A federal judge in New Jersey has dismissed a class action alleging that individual officers of a company that cleaned up parts of the Jersey Shore following Hurricane Sandy denied fair wages to workers like tug boat operators and engineers.

In a May 29 decision, U.S. District Judge Peter Sheridan of the District of New Jersey found that individual officers of New Jersey-based Bil-Jim Construction Co. Inc., a subcontractor hired to rebuild the beaches near Barnegat Bay, were not personally liable under the New Jersey Prevailing Wage Act. Sheridan, who denied plaintiffs the chance to amend their claims, cited his own 2016 ruling in a related case and in another lawsuit involving security system workers.

Paul DiGiorgio, of counsel at the Keefe Law Firm in Red Bank, New Jersey, who represented the plaintiffs, said Prevailing Wage Act claims still would go forward against the company defendants.

“The decision represents no setback at all to the merits of the case,” he wrote in an email. “Many of these workers came from distant states to help us recover from Sandy, enduring long hard months of working days, nights, weekends, and holidays—often sleeping in their cars between shifts. In New York, nearly all of the workers who helped Long Island recover from Sandy were either initially or eventually paid prevailing wages. If we allow this type of mistreatment to stand here in New Jersey, then who will come to help us rebuild next time?”

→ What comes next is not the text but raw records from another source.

# A fitted model's guesses for possibly hypothetical materials

We ran ML-r2SCAN on tetragonal LaRu₂Si₂C [P4/mmm] and found that its resistivity times mean free path along best axis is 14 ×10⁻¹⁶ Ω m².
When monoclinic La₃Mg₃C₂N₄ [Cm] is calculated with ML-r2SCAN, the resistivity times mean free path along best axis is 27 ×10⁻¹⁶ Ω m².
We ran ML-r2SCAN on Dy5Cd [Cmmm] and found that its resistivity times mean free path along best axis is 18 ×10⁻¹⁶ Ω m².
When monoclinic K₄Sr₂Hf₂In₂Sb₅ [Cm] is calculated with ML-r2SCAN, the resistivity times mean free path along best axis is 47 ×10⁻¹⁶ Ω m².
When tetragonal BaSrMnCu₂P₂O₂ [I4mm] is calculated with ML-r2SCAN, the resistivity times mean free path along best axis is 21 ×10⁻¹⁶ Ω m².
We ran ML-r2SCAN on monoclinic TaTi₃CrTe₆S₅ [C2] and found that its resistivity times mean free path along best axis is 39 ×10⁻¹⁶ Ω m².
When tetragonal ZnCoBi₂P₆Rh [I4̄] is calculated with ML-r2SCAN, the resistivity times mean free path along best axis is 67 ×10⁻¹⁶ Ω m².
When orthorhombic Pt-Cu-In compound Pt₃Cu₂In [Cmmm] is calculated with ML-r2SCAN, the resistivity times mean free path along best axis is 10 ×10⁻¹⁶ Ω m².
When orthorhombic La₃HfN₄ (lanthanum hafnium nitride) [Pmn2₁] is calculated with ML-r2SCAN, the resistivity times mean free path along best axis is 56 ×10⁻¹⁶ Ω m².
When SrLa5Tl7Pb5Au6 [Cmmm] is calculated with ML-r2SCAN, the resistivity times mean free path along best axis is 18 ×10⁻¹⁶ Ω m².
We ran ML-r2SCAN on VMn4P2 [P42/mnm] and found that its resistivity times mean free path along best axis is 19 ×10⁻¹⁶ Ω m².
When orthorhombic Te₃S₄ [Cmmm] is calculated with ML-r2SCAN, the resistivity times mean free path along best axis is 13 ×10⁻¹⁶ Ω m².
# Machine-learning estimates for known or invented materials (not first-principles results)

ML-HSE run on Ba2Zr7O16 (space group #148), (10-11) facet, from the bulk band edges finished: ionization potential = 6.9 eV
ML-r2SCAN+rVV10 run on amorphous Ge0.56Nb0.37Li0.07O2.08 (remark: a learned potential made the glass) finished: formation energy = -2.2 eV/atom
ML-r2SCAN+rVV10 run on amorphous Nb22Se72Te6 (remark: a learned potential made the glass) finished: formation energy = -0.4 eV/atom
ML-r²SCAN run on Sr2BN2Cl (space group Pnma) finished: hole mass = 3.0 m_e
ML-r²SCAN run on Rb2GdGaSr4O12 (space group C2/c) finished: mean electron effective mass = 1.1 electron masses
ML-r2SCAN+rVV10 run on MgInSbTe (space group #2) finished: predicted band gap = 1.1 eV
ML-HSE06 with spin–orbit coupling run on interface of GaSb with In0.25Al0.75As0.75Sb0.25 grown on In0.1875Al0.8125P(001) (remark: this method failed a lab check) finished: electron barrier from the first layer into the second = -0.1 eV
ML-r²SCAN run on Co3Ni3PtS4 (space group #215) finished: plasma frequency = 2.1 eV
ML-r2SCAN+U run on CrTi2(PO4)3 (space group #15) finished: shear modulus = 61 GPa
ML-RPBE run on GeIr2O6 (space group #51), (001) facet finished: adsorption energy of Cl by RPBE = 0.6 eV
ML-r2SCAN+rVV10 run on bilayer HgTaSe3 (remark: this method failed a lab check) finished: work of separation = 0.34 J/m²
ML-HSE06 with spin–orbit coupling run on interface of In0.4375Ga0.5625As0.9375P0.0625 with AlAsSb (Sb content 18.75%) grown on In0.3Ga0.7As(001) (remark: this method failed a lab check) finished: electron barrier from the first layer into the second = 0.6 eV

ML estimates for possibly hypothetical materials.

Within ML-r²SCAN, BiHfZn₂ (space group P4/mmm, No. 123) is found to have an imaginary part of the dielectric constant due to interband transitions at 1.5 eV of 24. In₄B₁₂RuPt (space group Pmma, No. 51) was studied in ML-r²SCAN, where its ρ × λ (best axis) equals 18 ×10⁻¹⁶ Ω m². Within ML-r²SCAN, Y₂VO₄(TaO₄) (space group I4̄m2, No. 119) is found to have a stiffness coefficient c44 of 47 GPa. RbLiIn₂Te₄ (space group I4̄, No. 82) was studied in ML-r²SCAN+rVV10 shifted to the HSE06 gap, where its Δn (long-wavelength limit) equals 0.07. YMg₂Cu₄Zn (space group Cmmm, No. 65) was studied in ML-r²SCAN, where its plasma frequency along the direction where it is highest equals 6.1 eV. Pt2MnAl2Ge (space group P-4m2) was studied in ML-r²SCAN, where its cell volume per atom equals 16 Å^3/atom. Within ML-r²SCAN, AgAlTeO₆ (space group P3̄1c, No. 163) is found to have a gravimetric heat capacity at constant volume (298 K) of 0.45 J/g·K. Within ML-r²SCAN, CuCoSnS4 (space group Imma) is found to have a stiffness coefficient c33 of 146 GPa. Within ML-r²SCAN, ScTi2NiFe2V3 (space group Amm2) is found to have a solar absorptance α_s (opaque) of 40 %. Within ML-r²SCAN, Ho₃Ni₆Ga₂ (space group Im3̄m, No. 229) is found to have a bare conduction-electron plasma energy E_p of 2.1 eV. Cs3K3CaBr8 (space group R-3m) was studied in ML-r²SCAN+SOC, where its r2SCAN-calculated gap including spin-orbit effects equals 4.8 eV. Within ML-r²SCAN+rVV10, Hf-Zr-Al-Ti-O glass (cation ratio Hf:Zr:Al:Ti = 64:19:14:3) (remark: a learned potential made the glass) is found to have a ⟨CN_cation⟩ of 6.2. Within ML-r²SCAN, Y12Zn3Cu6Bi4Br6 (space group P312) is found to have a DOS at the Fermi level of 0.38 per eV per atom. Within ML-r²SCAN, KLi₈Mg₂GaO₁₁ (space group Pna2₁, No. 33) is found to have a predicted direct gap E_g^dir of 3.7 eV. Within ML-r²SCAN, Ca6Ag5Al (space group Immm) is found to have an optical reflectivity R at 550 nm of 52 %. BeNb₂Co₂Mo₃O₁₄ (space group P1̄, No. 2) was studied in ML-r²SCAN+U, where its stiffness coefficient c33 equals 260 GPa.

Ronald Tobia of Chiesa Shahinian & Giantomasi in West Orange, New Jersey, and Gavin Rooney of Lowenstein Sandler in Roseland, New Jersey, who represented the Bil-Jim defendants, did not respond to a request for comment. The Chiesa firm also represented the main contractor, Alabama-based CrowderGulf, and two of its officers, which joined in the motion to dismiss. Raymond Bogan of Sinn, Fitzsimmons, Cantoli, Bogan & West in Point Pleasant Beach, New Jersey, who represented another subcontractor in the case, New Jersey-based R. Kremer & Son Marine Contractors, declined to comment.

The case is the second filed by workers who claim they were not paid for overtime, weekends, holidays or other fair wages for cleaning up the damage from the 2012 “superstorm.” In 2016, Sheridan dismissed another case, brought by the same plaintiffs firm and later coordinated with the recent case for discovery, but allowed the plaintiffs to amend their complaint. Instead, they asked the judge to clarify his order, insisting that, in court, he had said he would not dismiss the claims.

They also filed a case in 2017 against a mostly new set of defendants.

In opposing the motion to dismiss, the plaintiffs relied on the language of the New Jersey Wage Payment Law, which holds individual defendants liable under its definition of “employer.” The Prevailing Wage Act does not define “employer,” but relevant regulations define an employer as “any natural person, company, firm, subcontractor or other entity engaged in public work.”

“The issue at the heart of this motion is whether the Bil-Jim defendants fit within this definition of employer,” Sheridan wrote. Other courts, including a 2016 decision in New Jersey v. Haig's Service by U.S. District Judge William Martini, also in New Jersey, found no individual liability in the Prevailing Wage Act. “For the above reasons, because the Bil-Jim defendants cannot be held individually liable under the PWA, defendants' motion to dismiss is granted.”